Where the installation falters, the conceptual rigor and formal finesse of Jack’s work holds. This propulsive rumble is a recording of the Rossby Whistle — a wave that pushes across the Caribbean seafloor, emitting a frequency registered through oscillations in the Earth’s gravitational field. The sound belongs to the 2018 video Drawn by water: Sea Drawings in three acts, Act One: wait/weight on the water. The video picks up the broader motifs of the sea and the hurricane in Jack’s oeuvre. Her motifs connect nature’s destructive potential to the horror of the middle passage and also posit these natural disasters as a means of lamentation and remembrance. Jack reinforces the video’s postcolonial critique with shoreline footage, most from Scheveningen in the Netherlands, not from St. Maarten.

Installation view of Drawn by water: Sea Drawings in three acts, Act One: wait/weight on the water and “bounty II” in Deborah Jack: 20 Years at Pen + Brush, New York

The sound of breaking waves that permeates the main gallery is part of the site-specific SHORE, discovered when one descends to the lower level. The floor is covered with pristine white rock salt. Amid an ambient soundtrack of creaking wood and lapping water, two screens project sepia-toned footage of a ship’s mast, a secluded cove, a boat’s wake (in an inverted shot), and a rocky outcropping. A reflecting pool spans the screens and multiplies the footage above. A second projection worms its way across the back walls, fragmenting footage of a hurricane’s swirling eye shaded an ultramarine blue. This reinstallation of a 2004 work is a spectacular highlight. The dim glow of the projections in a windowless basement gallery creates a meditative space; it invites the viewer to be enveloped by the sound of waves and touch the pebbles of salt that form unstable hills on the floor. 

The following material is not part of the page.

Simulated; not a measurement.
{"formula": "K2CeCdO4", "space_group": "P2/m", "property": "orbital make-up of the electronic states", "method": {"name": "r²SCAN, with Löwdin's projections of the states", "program": "our DFT code", "known_error": "In our tests on 61 crystals, our DFT code and VASP agreed within 0.05 eV on a centre and 1 point on a share nine times in ten, but another choice of orbitals often changes a share by 10 to 60% of itself, and typically moves a centre by 0.1 eV, or by 0.3 for an early metal's d and 0.7 for a metal's p."}, "notes": ["Our DFT code projects the states on free atoms' orbitals, made orthogonal by Löwdin's method, and our own script averages over energy, so counts and shares are approximate.", "A shell's centre is the mean energy of the middle 80% of its filled states, over all its element's atoms, and its marks are the means around their 10% and 90% points. Its count includes its share of the bonds, so a formally empty shell has one too.", "What a shell has below the lowest energy that is counted, as in the 2s bands of N, O and F, is left out, so its count can be short.", "In our tests against measurement (in arXiv:1505.05245 and arXiv:2007.11150), r²SCAN put the d states of Zn and Cd 1.6 to 3.2 eV too high.", "Energies are from the valence-band top, and states are counted down to −12 eV, or −17 for K 3p and Cd 4d. A shell may have gaps between its marks, so its centre is a mean and needn't be a level. Weight in a distant band can pull a mark far out, and the centre too.", "The shares of the highest filled and the lowest empty state are means over any states that are degenerate with them. Those within 0.3 eV can differ, since a flatter band nearby can outweigh that state.", "The rest of the states lies in shells that aren't named, such as most elements' outer s, or in no orbital, as between the atoms. Most metals' empty p shells aren't projected on, so their neighbours' counts and shares take in part of that weight.", "The d shell of Ce is wide enough to take in part of the neighbours' states, so its weight in the filled states can be too high.", "These states are calculated without spin–orbit coupling, which would split Ce 4f.", "The remaining notes are on the crystal's structure and ground state.", "The gap of an oxide of Zn, Cd, In or tetravalent Sn in r²SCAN is often half the real one."], "values": {"filled_shells": {"K 3p": {"electrons_per_atom": 6.0, "centre_eV": -12.41, "lower_mark_eV": -12.8, "upper_mark_eV": -12.1}, "Ce 5d": {"electrons_per_atom": 1.5, "centre_eV": -2.32, "lower_mark_eV": -3.5, "upper_mark_eV": -1.1}, "Ce 4f": {"electrons_per_atom": 0.9, "centre_eV": -0.92, "lower_mark_eV": -2.0, "upper_mark_eV": -0.3}, "Cd 4d": {"electrons_per_atom": 10.0, "centre_eV": -6.41, "lower_mark_eV": -6.6, "upper_mark_eV": -5.7}, "O 2p": {"electrons_per_atom": 5.0, "centre_eV": -1.39, "lower_mark_eV": -2.9, "upper_mark_eV": -0.3}}, "shares_within_0.3_eV_of_the_valence_band_top_percent": {"O 2p": 85, "Cd 4d": 5, "Ce 4f": 4, "Ce 5d": 1, "the rest": 4}, "shares_within_0.3_eV_of_the_conduction_band_bottom_percent": {"Ce 4f": 98, "O 2p": 1}, "shares_of_the_highest_filled_state_percent": {"O 2p": 85, "Cd 4d": 7, "Ce 4f": 5, "the rest": 2}, "shares_of_the_lowest_empty_state_percent": {"Ce 4f": 99, "the rest": 1}}, "structure": {"cell": {"a": 5.881, "b": 3.546, "c": 6.525, "beta": 108.47}, "sites": [["K", "1a", 0, 0, 0], ["K", "1e", 0.5, 0.5, 0], ["Ce", "1f", 0, 0.5, 0.5], ["Cd", "1g", 0.5, 0, 0.5], ["O", "2m", 0.214, 0, 0.6962], ["O", "2n", 0.2534, 0.5, 0.3094]], "relaxed_in": "r²SCAN", "starting_structure": "a calculated one from the Alexandria database"}, "ground_state": {"method": "r²SCAN", "program": "our DFT code", "energy_above_hull_meV_per_atom": 23, "magnetic_order": "none"}, "notes_on_the_results": {"notes": ["The highest energy at which K 3p holds most of the states is −12.00 eV, and the next band begins 5.35 eV above that."]}, "run_times": {"this_property": ["Our DFT code, r²SCAN single point with density of states (8 atoms, 140 k-points, 1,440-point k-mesh for the density of states): 27 s on 16 vCPUs (Intel Xeon)."]}}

The larger-than-life SHORE affords the viewer a new perspective on the rest of the exhibition when one climbs the stairs — a new sense of the scale of things, like the play between monument and miniature in “bounty II,” a projection slide that depicts a mountain of salt on the Dutch Caribbean island of Bonaire. Deborah Jack’s work is varied in its aesthetics, media, and subjects, but always commands attentive looking, lest you be caught by a wave unaware.

Deborah Jack: 20 Years continues at Pen + Brush (29 East 22nd Street, Manhattan) through February 19.